I have just submitted my research proposal, which focuses on textiles and textile waste, specifically exploring the practice of sending waste to the Global South. I am interested in connecting sustainability on an international scale, particularly in West Africa. I’m focusing my research on Ghana and looking at how environmental issues connect with development issues. In this research, I am thinking more deeply about spatial fixes – the exporting of problems from one place to another. Textile waste in England, for example, can be seen as something that should be sent away to Ghana, rather than us dealing with our own overconsumption in the UK. 

The scholarship programme also funds international research. I can apply for funding to travel and as my work is focused on Ghana, I am planning to go there in the summer for my dissertation. I am first generation Nigerian British, so for me and for other Black students who may be a few generations removed from their homelands, there are deep connections that exist outside of the UK. These international connections create an interesting position for a scholar in terms of producing research and allows an added subjectivity in your research and career. 
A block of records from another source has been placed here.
a free-standing (001) film of 2 cation layers cut from tetragonal (P42/nmc) HfO2, indexed on a 3.6 × 3.6 × 5.2 Å cell, bare, held to its symmetry by r2SCAN+rVV10 (remark: not checked against measurements; keeps its phase only while its symmetry is held; the k-mesh can miss a band edge) -> electron affinity (from the bulk band edge, mean of both faces) 2.47 eV
amorphous InGaZnO_x (In/Ga/Zn molar ratio 5/1/3), In atom (bonded to 6 O at 2.08 to 2.54 Å), no defects, quench #3 by r2SCAN with semicore states (remark: such values missed their lab check, which had only other elements; a learned potential made the glass) -> quadrupole coupling C_Q of ¹¹⁵In 291 MHz
Si3H8 on the Si-terminated (021) facet of TiSi2 in the C49 structure (axis convention a < c < b) by rev-vdW-DF2 (remark: this method missed its lab check; an adsorbate has partly split) -> adsorption energy (negative if bound) -1.02 eV, formation energy (against SiH4(g) and H2(g)) -0.86 eV
amorphous InGaZnO_x (In/Ga/Zn molar ratio 3/1/2), In atom (neighbours O at 2.14, 2.14, 2.18, 2.23, 2.34 and 2.35 Å; nearest metal In at 3.13 Å; 4.42 Å from the defect) at an O vacancy (charge +1; the missing O was bonded to 3 In; nearest metals In at 2.0 Å, In at 2.0 Å, In at 2.2 Å, Ga at 3.5 Å and Zn at 3.7 Å) by HSE06 on r2SCAN geometries (remark: a learned potential made the glass; this form is never the stable one in HSE06) -> net s spin on the atom (in its PAW sphere) 0.005 electrons, net p spin on the atom (in its PAW sphere) 0.003 electrons, net d spin on the atom (in its PAW sphere) 0.001 electrons
gaseous Ge(OMe)4, name: tetramethoxygermane by binary-encounter-Bethe (BEB) theory on Hartree-Fock orbitals with an ωB97M-V threshold (remark: not checked against measurements) -> electron-impact ionization rate coefficient (Maxwellian electrons, kT = 2 eV) 2.8e-16 m³/s, electron-impact ionization rate coefficient (Maxwellian electrons, kT = 3 eV) 2.6e-15 m³/s, electron-impact ionization rate coefficient (Maxwellian electrons, kT = 5 eV) 1.9e-14 m³/s, electron-impact ionization rate coefficient (Maxwellian electrons, kT = 10 eV) 1.1e-13 m³/s
the reaction SiH2I* → SiHI* + H* on Si-terminated NiSi2(111) by rev-vdW-DF2 -> Si-H distance in the transition state (breaking bond) 1.71 Å, magnitude of the transition state's imaginary frequency (rigid slab) 50 cm-1, net Bader charge on the adsorbate in the transition state -0.36 e, zero-point correction to the forward barrier -0.06 eV
amorphous WO3 with 4.1 OH per nm² (a model of tungsten's native oxide), reaction Hf(NMe2)4 → Hf(NMe2)3* + NMe2* (Hf(NMe2)4 = tetrakis(dimethylamido)hafnium), 1.46 nm² cell by optB88-vdW//r2SCAN+rVV10 (remark: r2SCAN+rVV10 missed its lab check on barriers; a lower path may exist; one patch of a glass that a learned potential made) -> activation barrier (from the adsorbed state) 0.27 eV, transition-state energy (relative to the separated reactants) -1.77 eV
amorphous Si3N4 with 4.3 NH2 and 4.3 NH per nm², reaction MoF6 → MoF5* + F* at a full inhibitor layer of acetic acid (bound by AcOH + NH2* → C2H3O2* + NH3; 4.3 per nm²), 1.16 nm² cell, gas at 10 Pa by transition-state theory on rev-vdW-DF2//r2SCAN+rVV10 (remark: not checked against measurements; from a constrained structure, not a true saddle; its edge-sharing tetrahedra may be unusually reactive; one patch of a glass that a learned potential made; the slab has a lower form; with estimated vibrations) -> Arrhenius activation energy of the reaction from the adsorbed state (400 °C) 0.52 eV, log10 of the rate constant of the reaction from the adsorbed state in s⁻¹ (400 °C) 7.1, log10 of the reverse rate constant in s⁻¹ (400 °C) 6.5, log10 of the forward rate per site in s⁻¹, ignoring the reverse reaction (400 °C) -1.8
TS of the protolysis PtCl2(CO)2(g) + CH3CH(CH3)OH(g) → Pt(CH3CH(CH3)O)Cl(CO)2(g) + HCl(g), step 2 of the 2-step singlet mechanism by ωB97X-D3(BJ) -> magnitude of the imaginary frequency 23 cm-1, total Hirshfeld charge on the first reactant's atoms 0.10 e
reactant complex (RC) of the oxidative addition RhCl(PF3)2(g) + CH3OH(g) → RhH(CH3O)Cl(PF3)2(g), multiplicity = 1 by PBE0-D3(BJ)//ωB97X-D3(BJ) (remark: not checked against measurements) -> enthalpy at 298 K relative to the separated reactants -108.3 kJ/mol
bare NiAl(110), reaction RuCp2 → Ru(C5H5)* + C5H5* (RuCp2 = bis(cyclopentadienyl)ruthenium), 0.92 nm² cell by r2SCAN+rVV10 (remark: not checked against measurements; other bonds change too) -> reaction energy (from the separated reactants to the adsorbed products, with the surface annealed) -0.86 eV
gaseous RuCp(SiH3)(CO)⁺, cation of: carbonyl(cyclopentadienyl)(silyl)ruthenium by ωB97M-V//ωB97X-D3(BJ) -> ground-state spin multiplicity 2
free-standing GaSe monolayer with an Bi adatom by HSE06 hybrid DFT (remark: such sites, shapes and spins missed their lab check) -> net spin moment (charge -1) 0.0 μB, distance from the Bi atom to its nearest neighbour, Ga (charge -1) 2.65 Å, Bader charge of the Bi atom (charge -1) 0.05 e, net spin moment (charge -2) 1 μB, distance from the Bi atom to its nearest neighbour, Se (charge -2) 2.64 Å, height of the Bi atom above the sheet's outer atomic plane (charge -2) 1.50 Å
the gas-phase dissociative electron attachment e⁻ + Al(NEt2)3 → Al(NEt2)2 + NEt2⁻ by r2SCAN-D4//ωB97X-D3(BJ) (remark: not checked against measurements) -> thermochemical threshold energy at 0 K 3.01 eV
surface reaction Zn(C2H5)2Cl_ads → Zn(C2H5)Cl_ads + C2H5_ads over Ru(0001) by harmonic transition-state theory on r2SCAN+rVV10//rev-vdW-DF2 (remark: the same calculation in rev-vdW-DF2 missed its lab check on barriers; a reactant or product has no intact minimum; further bonds break past the saddle) -> log10 of the forward rate constant in s⁻¹ (200 °C) 11.7, log10 of the forward rate constant in s⁻¹ (300 °C) 11.9, log10 of the forward rate constant in s⁻¹ (400 °C) 12.1
atomic iodine adsorbed on the Si-terminated (112) surface of tetragonal MoSi2 with 7.3 preadsorbed silicon atoms per nm², lateral cell area: 1.24 nm² by RPBE//rev-vdW-DF2 (remark: the same calculation in rev-vdW-DF2 missed its lab check on clean surfaces; the surface itself rearranges; the layer rearranges into a lower form than its reference; the search may have missed a lower arrangement of the layer) -> adsorption energy (negative if bound) -2.10 eV, change in adsorption energy from the clean surface (positive if weaker) 0.22 eV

This course has really changed my world. It has introduced me to so many theories and research that is not readily available. It’s been curated in a way that encourages you to transform your thinking. After I finish my master’s, I plan to continue working in the sustainability sector, ideally in the circular economy, such as textile waste, or in policy and regulation. I want to work where there’s an opportunity to transform the current order.  

Thank you for enabling me to have this experience by supporting my scholarship. The goal of recruiting more Black students is important and I hope the Black Bristol Scholarship programme can continue and expand.